Cooley, who lived on East 64th Street in New York, had $192 worth of cash in his pockets according to the New York Post.
Police found no sign of a break-in or robbery and the deadbolt was locked.
When Cooley was found on March 16, newspapers dating back to March 5 had piled up at the door.
His disappearance went unnoticed for a while because he took frequent trips to Europe without telling anyone in the building beforehand, a doorman told the New York Times.
Cooley’s sister, who lives out of state, got worried when she wasn’t able to reach him and asked the super, Ray Kasaj, to go in.
That was when they found Cooley’s body in the living room.
‘That is something that stays with you. I still have the smell in the pit of my stomach,’ Kasaj told the New York Post at the time.

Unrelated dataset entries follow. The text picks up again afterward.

C 0.766 2.649 15.987
C -2.912 2.985 15.992
C -1.557 3.321 15.987
C 3.477 3.32 15.992
C -5.236 3.655 15.992
C 4.833 3.656 15.995
C -3.881 3.991 15.993
C 1.154 3.991 15.98
C 2.509 4.326 15.987
C -6.204 4.662 15.993
C -1.17 4.662 15.98
C 0.186 4.997 15.978
C 5.22 4.997 15.995
C -3.493 5.333 15.992
C -2.138 5.668 15.987
C 2.897 5.668 15.988
C 4.252 6.003 15.995
C 0.573 6.339 15.98
C 1.929 6.674 15.987
C -1.75 7.01 15.988
C -0.395 7.345 15.987
C -0.008 8.686 15.992
Cu -1.072 1.363 19.25
Cu 5.219 3.543 19.25
Cu 3.962 5.725 19.25
Cu 1.446 1.365 19.251
Cu -4.851 3.544 19.251
Cu -2.331 3.541 19.253
Cu 0.188 3.544 19.256
Cu 2.705 3.545 19.253
Cu -3.59 5.722 19.251
Cu -1.074 5.722 19.256
Cu 1.443 5.726 19.256
Cu 0.183 7.905 19.253
Cu -2.326 2.095 1.23
Cu 0.192 2.095 1.231
Cu 2.708 2.095 1.231
Cu -6.101 4.275 1.232
Cu -3.584 4.274 1.231
Cu -1.067 4.275 1.229
Cu 1.451 4.276 1.232
Cu 3.968 4.275 1.231
Cu 6.485 4.273 1.23
Cu -2.326 6.454 1.231
Cu 0.192 6.455 1.232
Cu 2.71 6.456 1.231
Cu -1.064 1.366 3.282
Cu 1.451 1.371 3.285
Cu 5.229 3.547 3.284
Cu -4.839 3.552 3.285
Cu -2.322 3.55 3.282
Cu 0.194 3.55 3.282
Cu 2.711 3.552 3.285
Cu -3.585 5.732 3.283
Cu -1.064 5.729 3.283
Cu 1.457 5.732 3.283
Cu 3.973 5.73 3.284
Cu 0.195 7.908 3.285
Cu 0.191 0.635 5.339
Cu -3.586 2.821 5.338
Cu -1.068 2.813 5.332
Cu 1.451 2.821 5.338
Cu 3.962 2.824 5.34
Cu -4.849 5.005 5.34
Cu -2.334 5.005 5.333
Cu 0.199 5.006 5.333
Cu 2.714 5.006 5.339
Cu 5.227 4.995 5.338
Cu -1.068 7.182 5.338
Cu 1.455 7.184 5.34
Cu -2.329 2.087 7.391
Cu 0.203 2.088 7.392
Cu 2.714 2.098 7.394
Cu -6.097 4.279 7.393
Cu -3.594 4.277 7.394
Al -1.063 4.278 7.41
Cu 1.468 4.278 7.394
Cu 3.973 4.277 7.39
Cu 6.49 4.279 7.392
Cu -2.327 6.468 7.393
Cu 0.203 6.469 7.394
Cu 2.712 6.458 7.394
Cu -1.061 1.377 9.43
Cu 1.463 1.371 9.432
Cu -4.845 3.547 9.434
Cu 2.722 3.547 9.431
Cu 5.235 3.559 9.428
Cu -3.576 5.73 9.436
Cu 1.454 5.73 9.439
Cu 3.966 5.729 9.428
Cu 0.197 7.921 9.431
Cu -2.329 3.548 9.458
Cu 0.203 3.55 9.46
Cu -1.061 5.74 9.461
C 0.284 1.335 12.701
C 1.64 1.67 12.694
C -2.039 2.006 12.71
C -0.684 2.341 12.706
C -4.363 2.677 12.7
C -3.007 3.012 12.705
C 2.027 3.012 12.694
C 3.382 3.348 12.698
C -5.331 3.683 12.694
C -0.297 3.683 12.7
C 1.059 4.019 12.695
C 6.093 4.018 12.705
C -2.62 4.354 12.7
C 7.449 4.353 12.701
C -1.265 4.689 12.7
C 3.77 4.69 12.704
C -4.944 5.025 12.693
C 5.125 5.025 12.71
C -3.589 5.36 12.694
C 1.446 5.36 12.694
C 2.802 5.696 12.701
C -0.878 6.031 12.695
C 0.478 6.366 12.694
C -3.202 6.702 12.697
C -1.846 7.037 12.699
C 0.865 7.708 12.694
Cu 0.186 0.638 21.285
Cu -3.59 2.818 21.284
Cu -1.073 2.816 21.285
Cu 1.445 2.818 21.286
Cu 3.962 2.817 21.285
Cu -4.849 4.998 21.285
Cu -2.333 4.997 21.285
Cu 0.186 4.998 21.287
Cu 2.704 4.998 21.285
Cu 5.221 4.997 21.283
Cu -1.073 7.177 21.285
Cu 1.444 7.179 21.286

A periodic cell (C52Cu84), relaxed in r2SCAN+rVV10 with the first 38 atoms held:
136
Lattice="7.5521 4.3602 0 -7.5521 4.3602 0 0 0 22.0995" pbc="T T T"
C -0.976 0.972 15.995
C 1.734 1.643 15.992
C 3.09 1.979 15.993
C -0.589 2.314 15.988
C 0.766 2.649 15.987
C -2.912 2.985 15.992
C -1.557 3.321 15.987
C 3.477 3.32 15.992
C -5.236 3.655 15.992
C 4.833 3.656 15.995
C -3.881 3.991 15.993
C 1.154 3.991 15.98
C 2.509 4.326 15.987
C -6.204 4.662 15.993
C -1.17 4.662 15.98
C 0.186 4.997 15.978
C 5.22 4.997 15.995
C -3.493 5.333 15.992
C -2.138 5.668 15.987
C 2.897 5.668 15.988
C 4.252 6.003 15.995
C 0.573 6.339 15.98
C 1.929 6.674 15.987
C -1.75 7.01 15.988
C -0.395 7.345 15.987
C -0.008 8.686 15.992
Cu -1.072 1.363 19.25
Cu 5.219 3.543 19.25
Cu 3.962 5.725 19.25
Cu 1.446 1.365 19.251
Cu -4.851 3.544 19.251
Cu -2.331 3.541 19.253
Cu 0.188 3.544 19.256
Cu 2.705 3.545 19.253
Cu -3.59 5.722 19.251
Cu -1.074 5.722 19.256
Cu 1.443 5.726 19.256
Cu 0.183 7.905 19.253
Cu -2.327 2.093 1.232
Cu 0.191 2.093 1.233
Cu 2.709 2.093 1.233
Cu -6.103 4.274 1.233
Cu -3.586 4.273 1.233
Cu -1.068 4.273 1.234
Cu 1.45 4.273 1.234
Cu 3.967 4.273 1.232
Cu 6.484 4.274 1.232
Cu -2.326 6.453 1.233
Cu 0.191 6.454 1.234
Cu 2.708 6.453 1.233
Cu -1.069 1.366 3.286
Cu 1.449 1.366 3.287
Cu -4.845 3.546 3.286
Cu -2.328 3.545 3.287
Cu 0.19 3.546 3.287
Cu 2.708 3.546 3.287
Cu 5.225 3.546 3.286
Cu -3.586 5.725 3.287
Cu -1.069 5.726 3.287
Cu 1.448 5.726 3.287
Cu 3.966 5.726 3.286
Cu 0.19 7.906 3.286
Cu 0.19 0.639 5.339
Cu -3.587 2.818 5.339
Cu -1.069 2.819 5.34
Cu 1.449 2.819 5.34
Cu 3.966 2.818 5.339
Cu -4.845 4.999 5.34
Cu -2.328 4.998 5.34
Cu 0.189 4.998 5.341
Cu 2.706 4.999 5.34
Cu 5.224 4.998 5.338
Cu -1.069 7.178 5.34
Cu 1.447 7.179 5.34
Cu -2.323 2.095 7.385
Cu 0.195 2.095 7.387
Cu 2.713 2.094 7.388
Cu -6.099 4.276 7.387
Cu -3.582 4.274 7.387
Cu -1.064 4.275 7.389
Cu 1.454 4.275 7.389
Cu 3.971 4.274 7.385
Cu 6.488 4.275 7.385
Cu -2.323 6.454 7.387
Cu 0.194 6.455 7.388
Cu 2.711 6.455 7.387
Cu -1.065 1.369 9.416
Cu 1.454 1.37 9.421
Cu -4.842 3.548 9.422
Cu -2.326 3.547 9.42
Cu 0.194 3.548 9.421
Cu 2.713 3.546 9.42
Cu 5.231 3.547 9.416
Cu -3.581 5.727 9.422
Cu -1.063 5.728 9.422
Cu 1.453 5.727 9.422
Cu 3.969 5.726 9.417
Cu 0.195 7.91 9.419
C 0.011 0.025 12.691
C 0.399 1.367 12.688
C 1.754 1.703 12.682
C -1.924 2.038 12.695
C -0.569 2.373 12.69
C -4.248 2.709 12.687
C -2.892 3.045 12.689
C 2.142 3.045 12.683
C 3.497 3.38 12.689
C -5.217 3.715 12.682
C -0.182 3.715 12.681
C 1.174 4.051 12.681
C 6.208 4.05 12.696
C -2.506 4.386 12.683
C -1.15 4.722 12.682
C 3.885 4.722 12.694
C -4.829 5.057 12.681
C 5.24 5.057 12.699
C -3.474 5.393 12.681
C 1.561 5.393 12.681
C 2.917 5.728 12.688
C -0.763 6.063 12.682
C 0.592 6.398 12.682
C -3.087 6.734 12.687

Investigators are looking into two potential suspects in the death of Cooley, a Yale graduate who came from Hartford, the New York Post wrote.
One of his close friends described him to the newspaper as a ‘trust fund kid’ who was ‘tall and handsome’ and ‘an absolutely grand man’.
Cooley, who loved opera and the Renaissance, had taken care of his wife for 26 years after she developed multiple sclerosis.
He had lived in Venice in the past and according to the New York Times met poet Ezra Pound, who was charged with treason for supporting fascist forces in Italy.